Gamification in eLearning?

gamification

Membership of eLN (eLearning Network) gives us some great up-to-date material on the current trends as well as the methodologies of eLearning … and as we’re producing a fair amount of video material for corporates in education as well as training programmes, it’s always valid.

So, why our interest in gamification you ask?

Well, first of all – what is gamification?

Gamification involves the use of game design elements and mechanics in activities that are not inherently game-based. This is done to motivate and engage the learners, so that they can become active participants in their own learning process.  In essence, the eLearning experience itself is transformed into an educational game by using achievement badges, leaderboards, point systems, level progressions, and quests. These game elements are all integrated to help the learner achieve their learning goals and objectives.

Coming back to the question, ‘why our interest’?

In all our productions we are looking how we can better engage the viewer, or the learner, and motivate them to start watching the material and complete it, in its entirety.

So taking concepts from gamification, it must have a high level of ‘Epic Meaning’, content, and options (i.e. branching) all wrapped up within an aesthetic design.

Some simple but effective examples of gamification here, which are not Tomb Raider or Call or Duty, but they are fit for purpose:

Google Feud – the free game where you try to guess how Google autocompletes popular searches.

Chore Wars – lets you claim experience points for household chores, by getting other people in your house or workplace to sign up to the site.

How to Survive a Nuclear Bomb – a test project by the BBC.

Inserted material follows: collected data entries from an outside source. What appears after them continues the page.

Calculated properties

At the PBE level, trigonal FeMnNa$_{2}$H$_{6}$ in P$\bar{3}$m1 shows a V/N of 11.3 Å³ per atom.
At the PBEsol+DMFT at 600 K, paramagnetic level, dinickel orthosilicate spinel (double counting: following, kelvin: 600) shows a paramagnetic bandgap E$_{g}$ calculated with DMFT of 5.9 eV, a largest long-time local moment (z component, paramagnetic DMFT) of 1.9 μB and a largest equal-time local moment ⟨m_z²⟩^(1/2) from dynamical mean-field theory (DMFT) of 1.91 μB.
According to r2SCAN+rVV10, tetragonal AcTeF in P4/nmm has a formation energy of -3.12 eV per atom.
At the r2SCAN level, orthorhombic MnThB$_{4}$ in Cmmm shows a formation energy of -0.55 eV per atom.
At the r2SCAN+rVV10 level, triclinic Mo$_{2}$LiO$_{4}$ in P$\bar{1}$ shows a theoretical band gap of 0.40 eV.
According to r2SCAN, tetragonal TaMgBiO$_{6}$ in P$\bar{4}$2$_{1}$m has a net magnetization of 0.00 Bohr magnetons per atom.
At the HSE06+D3 level, cubic Hg$_{2}$Na$_{2}$Te$_{3}$ in I2$_{1}$3 shows a formation energy of -0.41 eV per atom.
At the r2SCAN level, monoclinic Ga$_{2}$Se$_{2}$S in Cc shows a formation energy of -0.73 eV per atom.
At the HSE06 level, PdSi2Se5 in Cm shows a theoretical direct band gap of 2.34 eV.
At the a study of an altermagnet's splitting in HSE06 (with r2SCAN's k-mesh correction) level, orthorhombic MnAgNaTe$_{2}$ in Fdd2 (remark: from a coarse k-mesh) shows an average altermagnetic spin splitting (HSE06) of 0.070 eV.
According to r2SCAN, monoclinic Zn$_{3}$Co$_{12}$Fe$_{2}$La$_{2}$ in Cm has a formation energy of -0.04 eV per atom.
At the HSE06 level, orthorhombic ScCdCsTe$_{3}$ in Cmcm shows a theoretical band gap of 1.85 eV.
At the HSE06+D3 level, tetragonal MoNbSr$_{2}$O$_{6}$ in I4/m shows a formation energy of -2.81 eV per atom.
According to r2SCAN, tetragonal Sn$_{2}$CsCl$_{5}$ in I4/mcm has a formation energy of -1.48 eV per atom.
According to r2SCAN, hexagonal Ni$_{2}$SrGe in P6$_{3}$/mmc has a theoretical density of 6.06 g/cc, a ΔE vs. competing phases of 0 meV atom⁻¹, an atomization energy per atom of 4.16 eV per atom and an electronic DOS g(E$_{F}$) of 0.55 per eV per atom.
At the vdW-DF-cx level, triclinic SnRhTlBr$_{6}$ in P1 shows a formation energy of -0.63 eV per atom.
At the r2SCAN level, cubic Co$_{7}$Mg in Fm$\bar{3}$m shows a largest site-resolved magnetic moment of 1.96 μB, a μ_0M_s of 1.52 T, an absolute value of the spin polarization at E$_{F}$ of 66 % and a magnetic energy difference ΔE = E$_{other}$ − E$_{FM}$ (lowest-energy other order) of 140 meV per magnetic atom.
According to PBE, hexagonal Be$_{4}$Co$_{3}$B$_{3}$ in P6$_{3}$mc has a V/N of 8.0 Å³ per atom.
At the r2SCAN level, monoclinic ReCa$_{2}$NaH$_{6}$ in P2$_{1}$/c shows a mass loss as H$_{2}$ in the first decomposition step of 0.34 %.
At the PBE level, monoclinic FeCoCa$_{2}$O$_{6}$ in P2$_{1}$/c shows a theoretical density of 4.63 g/cc, an atomization energy per atom of 5.11 eV per atom and an electronic DOS g(E$_{F}$) of 0.70 per eV per atom.
According to r2SCAN+U, rhombohedral Mn$_{3}$CoLi$_{2}$O$_{8}$ in R$\bar{3}$m has a largest site-resolved magnetic moment of 2.66 μB, a μ_0M_s of 0.50 T and a magnetic energy difference ΔE = E$_{other}$ − E$_{FM}$ (lowest-energy other order) of -22 meV per magnetic atom.
According to HSE06, cubic MnPbCs$_{2}$Cl$_{6}$ in Fm$\bar{3}$m has a redshift of the HSE06 gap E$_{g}$ upon FM alignment of the moments of 0.55 eV and a FM-state bandgap (HSE06) of 3.49 eV.
According to HSE06, monoclinic Cs$_{4}$BSe$_{2}$I$_{3}$ in P2/m has a theoretical direct band gap of 4.17 eV.
At the r2SCAN level, cubic BiBa$_{3}$N in Pm$\bar{3}$m shows a theoretical density of 6.18 g/cc, a ΔE vs. competing phases of 62 meV atom⁻¹ and an atomization energy per atom of 3.62 eV per atom.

Simulation summary

When unstrained SiO2 (P3121) is measured, the volume is 12.58 Å³/atom (diffraction). PET-OMAD-S (machine-learned potential) gives α-quartz silica (-1% (0001) biaxial strain) a mean atomic volume of 12.7 Å³ per atom.
PBE+D3(BJ) predicts that ordered Ta0.25Nb0.75S1.75Te0.25 [Cm] has a N(E) within ~0.4 eV of EF of 0.655 states/eV per atom.
PBEsol predicts that Ca2MgHgN2I2 [Cmm2] has a CBM effective mass of 0.40 mₑ.
MACE-MPA-0+D3(BJ) (machine-learned potential) gives ordered AlP0.5As0.25Sb0.25 [R3m] a G_VRH of 34.41 GPa, a polycrystalline Young's modulus (Hill) of 91.14 GPa, a C11 of 139.6 GPa, a C12 of 62.50 GPa, a C13 of 55.84 GPa and a C33 of 150.9 GPa.
PBE predicts that Zn3Ba2O5 [Immm] (at 4 GPa) has a calculated band gap of 0.81 eV.
GFN1-xTB (tight binding) predicts that PbSi4C5 [P3m1] has a mean atomic volume of 12.3 Å³ per atom.
PBE predicts that SbTe4 [P4/mcc] has a crystal density of 6.202 g cm⁻³, a mean nearest-neighbour distance of 2.933 angstrom, a unit-cell edge length a of 6.474 angstrom, a c-axis length of 8.076 angstrom and a mean distance between the antimony site and the 8 closest atoms of 3.241 angstrom.
PET-OMat-S (machine-learned potential) gives Ir3ZnN [Pm-3m] a longitudinal sound velocity vl (polycrystalline) of 4.481 km/s, a transverse sound velocity vt of the polycrystalline aggregate of 1.980 km/s and a θD^el of 278.8 K.
GFN1-xTB (tight binding) gives Ge5C3 [P-43m] (ε_[001] = +2%, uniaxial) (remark: without LO-TO splitting) a highest Γ-point phonon frequency of 506 cm⁻¹.
PBEsol predicts that Au3AsS3 [R3c] has a C13 of 32.64 GPa, a C33 of 51.07 GPa, a C44 of 13.66 GPa, a Poisson's ratio (Voigt–Reuss–Hill average) of 0.357, a longitudinal sound velocity vl (polycrystalline) of 2.420 km/s and a transverse sound velocity vt of the polycrystalline aggregate of 1.143 km/s.
When MoSe2 (P63/mmc) is measured, the hole mass is 0.6 m_e (monolayer, 80 K, micro-ARPES). PBE+D3(BJ) predicts that 3R-MoSe2 [R3m] (+1.5% biaxial strain in the (0001) plane, other dimensions held) has a directionally averaged hole effective mass (harmonic mean) of 0.820 mₑ, a strain energy of 5.829 meV per atom and an avg. in-plane stress (+ = tension) of 3.232 GPa.
r²SCAN predicts that an isolated sheet of tungsten diselenide (under an in-plane biaxial strain of +1%) has a lowest optical phonon frequency at Γ (imaginary shown as negative) of 171.8 cm⁻¹.
PBE+D3(BJ) gives an isolated sheet of gallium(II) sulfide an ionization energy of 6.36 eV.
PBEsol gives AgCo [P2/m] (with the lattice vectors of CoCu) a magnetization M of 0.70 μB/atom.
Experimentally, Ag2Se (P212121) has a density of 8 g/cm³. LDA predicts that silver selenide [Fm-3m] has a crystal density of 8.148 g cm⁻³, a mean nearest-neighbour distance of 2.692 angstrom, a unit-cell edge length a of 6.216 angstrom and a mean distance between the silver site and the 4 closest atoms of 2.692 angstrom.
PBEsol gives AgLi3La2 [R-3m] a mean atomic volume of 23.0 Å³ per atom.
Simulation summary

hexagonal close-packed niobium
functional: DFT-r2SCAN
average volume per atom: 18.5 Å^3/atom
lab value: Nb (Im-3m): volume 18.07 Å³/atom (diffraction)

normal spinel nickel aluminate, uniaxial strain ε = +0.75% along [110]
functional: rigid-ion Morse (force field)
E(ε) − E(0): 0.371 meV/atom
longitudinal stress in uniaxial tension (+) or compression (−): 1.684 GPa

rhombohedral Ga₃AlAsP₃ in R3m
functional: DFT-PBEsol
lattice parameter a: 7.781 Å
c: 9.526 Å
D_calc: 4.030 g/cm^3
nearest-neighbor distance averaged over all atoms: 2.375 Å

cubic aluminum arsenide, uniaxial strain ε = +1.2% along [001]
functional: DFT-PBE
D_calc: 3.578 g/cm^3
nearest-neighbor distance averaged over all atoms: 2.486 Å
shortest bond length from As to its first coordination sphere: 2.486 Å
d_max from As to its first coordination shell: 2.486 Å
strain averaged over the two transverse directions: -0.377 %
lab value: unstrained AlAs (zincblende, F-43m): density 3.76 g/cm³

tetragonal GaFe₂Mn in I4/mmm, under biaxial strain of +0.75% in the (001) plane
functional: DFT-PBEsol
DOS within ~0.4 eV of E_F: 0.854 states/eV per atom
largest atomic spin magnetic moment: 2.290 Bohr magnetons
E(ε) − E(0): 1.277 meV/atom
average in-plane stress (tensile positive): 2.534 GPa

CoWP in Pnma, +4.5% shear strain between [100] and [010]
functional: revPBE
remark: doubtful: the average over energy may be far from the value at the Fermi level itself, and can even change the other way
DOS within ~0.4 eV of E_F: 0.646 states/eV per atom

orthorhombic WNbO₄ in Pmn2₁, under biaxial strain of +1.2% in the (001) plane
functional: DFT-PBE
d_max from O to its first coordination shell: 2.094 Å
ε_zz (z normal to the (001) plane): -1.437 %

trigonal SnW₃SSe₇ in P3m1, under biaxial strain of -0.8% in the (0001) plane
functional: DFT-PBE
DOS within ~0.4 eV of E_F: 0.167 states/eV per atom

Simulation summary

According to GGA-PBEsol, CoMoRuW (Pmmm) (constrained to the NbMoRuCo lattice) has a net magnetic moment μ of 0.00 Bohr magnetons per atom.
According to MACE-MPA-0 (machine-learned potential), O4TiZr (P-4m2) has an atomic volume of 11.1 Å3/atom.
At the r2SCAN meta-GGA level, GaInO6Sc2 (R3) shows a hole eff. mass (directional harmonic avg.) of 1.453 m₀.
At the DFT-LDA level, PbGe2SnTe5 (P3m1) shows a density of states N(E) averaged over approximately EF ± 0.2 eV of 0.509 states/eV per atom.
According to revPBE, Al2PbTe4 (I422) has an atomic volume of 34.2 Å3/atom.
At the DFT-LDA level, CoInMnNb (F-43m) shows a theoretical band gap of 0.00 eV.
According to GGA-PBEsol, Ru2Pt (C2/m) has a density of states N(E) averaged over approximately EF ± 0.2 eV of 0.942 states/eV per atom.
According to PET-OMAD-S (machine-learned potential), Mg6S3Se2Te (Cm) has a bulk elastic modulus of 48 GPa.
According to PET-MAD-S 1.6 (machine-learned potential), Cd2SeTe (P3m1) ((0001) plane strained biaxially by +3%, remaining dimensions unchanged) (remark: without LO-TO splitting) has a top zone-centre optical mode of 157 cm⁻¹.
At the PW91 level, MgP2Ru (R3m) (external pressure of 2 GPa) shows a theoretical band gap of 0.00 eV.
At the PET-MAD-S 1.6+D3(BJ) (machine-learned potential) level, Cd4Pb2S5Te (P3m1) shows a ΔEf of -0.65 eV per atom.
According to GGA-PBEsol, Ge2HfO6Ti (I4mm) (external pressure of 6 GPa) has an atomic volume of 12.1 Å3/atom.
According to GGA-PBE, GeN8Si3Sn2 (Pm) (remark: doubtful) has a ΔEf of -0.32 eV per atom.
At the GGA-PBE level, O6Pb2SnTi (Imm2) shows an atomic volume of 13.6 Å3/atom.
According to PET-OMat-S (machine-learned potential), CsP2Re2 (I4/mmm) has an atomic volume of 23.2 Å3/atom.
At the GGA-PBEsol level, Si4TaTi3 (Pmmm) (uniaxial strain ∥ [001]: +2%) shows an atomic volume of 14.5 Å3/atom.
According to revTPSS, Ba2CaOsO6 (Fm-3m) (remark: not the ground state) has a density of states N(E) averaged over approximately EF ± 0.2 eV of 0.457 states/eV per atom, a near-EF spin polarization of 84.46 % and a maximum site-projected spin moment of 1.283 Bohr magnetons.
At the GGA-PBEsol level, ClRb (Pm-3m) (uniaxial strain ∥ [110]: +1.2%) shows an atomic volume of 29.5 Å3/atom. In the lab, unstrained ClRb (Fm-3m) shows a volume of 35.63 Å³/atom (diffraction).
According to DFT-LDA, As2Ga2InSb (Imm2) (under biaxial strain of +1% in the (001) plane) has an elastic strain energy of 1.462 meV per atom and an average in-plane stress (tensile positive) of 0.906 GPa.
At the GGA-PBEsol level, Ge3TiO8 (Immm) (remark: doubtful) shows a me* of 1.18 m₀.
According to r2SCAN meta-GGA, Ba2F9FeGa (P21) has a net magnetic moment μ of 0.31 Bohr magnetons per atom.
At the GLLB-SC level, O6Pb2TiZr (P4mm) (uniaxial strain ∥ [110]: -3%) shows a theoretical band gap of 3.17 eV.
According to revPBE, anatase O2Ti (+2% uniaxial deformation along [001], cell otherwise fixed) has a lowest optical-branch frequency at the BZ center (negative for an imaginary mode) of 75.38 cm⁻¹.
According to MACE-MPA-0 (machine-learned potential), C5Ta3TiV (I4mm) has a Hill shear modulus of 214.3 GPa, a VRH-averaged elastic modulus E of 528.8 GPa, an elastic tensor component C11 of 610.7 GPa, an elastic tensor component C12 of 241.9 GPa, an elastic tensor component C13 of 146.4 GPa and an elastic tensor component C33 of 690.9 GPa.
Within BEEF-vdW, GaGdRh [P-62m, no. 189] is found to have a DOS near E_F (about ±0.2 eV) of 0.693 states/eV per atom, a spin polarization ratio near the Fermi energy of -3.46 % and a largest local spin magnetic moment μ_spin of 6.772 μ_B. GaN2Ti7 [Fm-3m, no. 225] was studied in LDA (VWN), where its DOS near E_F (about ±0.2 eV) equals 1.024 states/eV per atom. Within DFT (r2SCAN), FeMn3Pd3Pt [Pmm2, no. 25] (remark: not the ground state) is found to have a DOS near E_F (about ±0.2 eV) of 0.548 states/eV per atom, a spin polarization ratio near the Fermi energy of -47.92 % and a largest local spin magnetic moment μ_spin of 4.085 μ_B. Within r²SCAN+D3(BJ), 3R-TaSe2 [R3m] (at 2 GPa) is found to have a DOS near E_F (about ±0.2 eV) of 0.751 states/eV per atom and a mean Fermi speed of 2.836 10⁵ m/s.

These are fairly basic games, but all have a point … and are easily playable by all ages and types.

Ah, so what are the different people types that we are wanting to engage with? Bartle has an approach to Target Groups and User Types:

•  player (motivated by extrinsic rewards)
•  socialiser (motivated by relatedness)
•  free spirit (motivated by autonomy)
•  achiever (motivated by mastery)
•  philanthropist (motivated by purpose)

And the other main element we come away from gamification with is ‘Progression’ … whether it be tracking, scores/rewards/badges/, unlocking levels and unlocking skills/abilities. It is often possible to incorporate this within or at the conclusion of our programmes, either with quizzes or surveys. With rewards and/or prizes? And how do you measure ROI?

After all, the classic AIDA model (Attention – Interest – Desire – Action) as used in advertising has to be the final objective.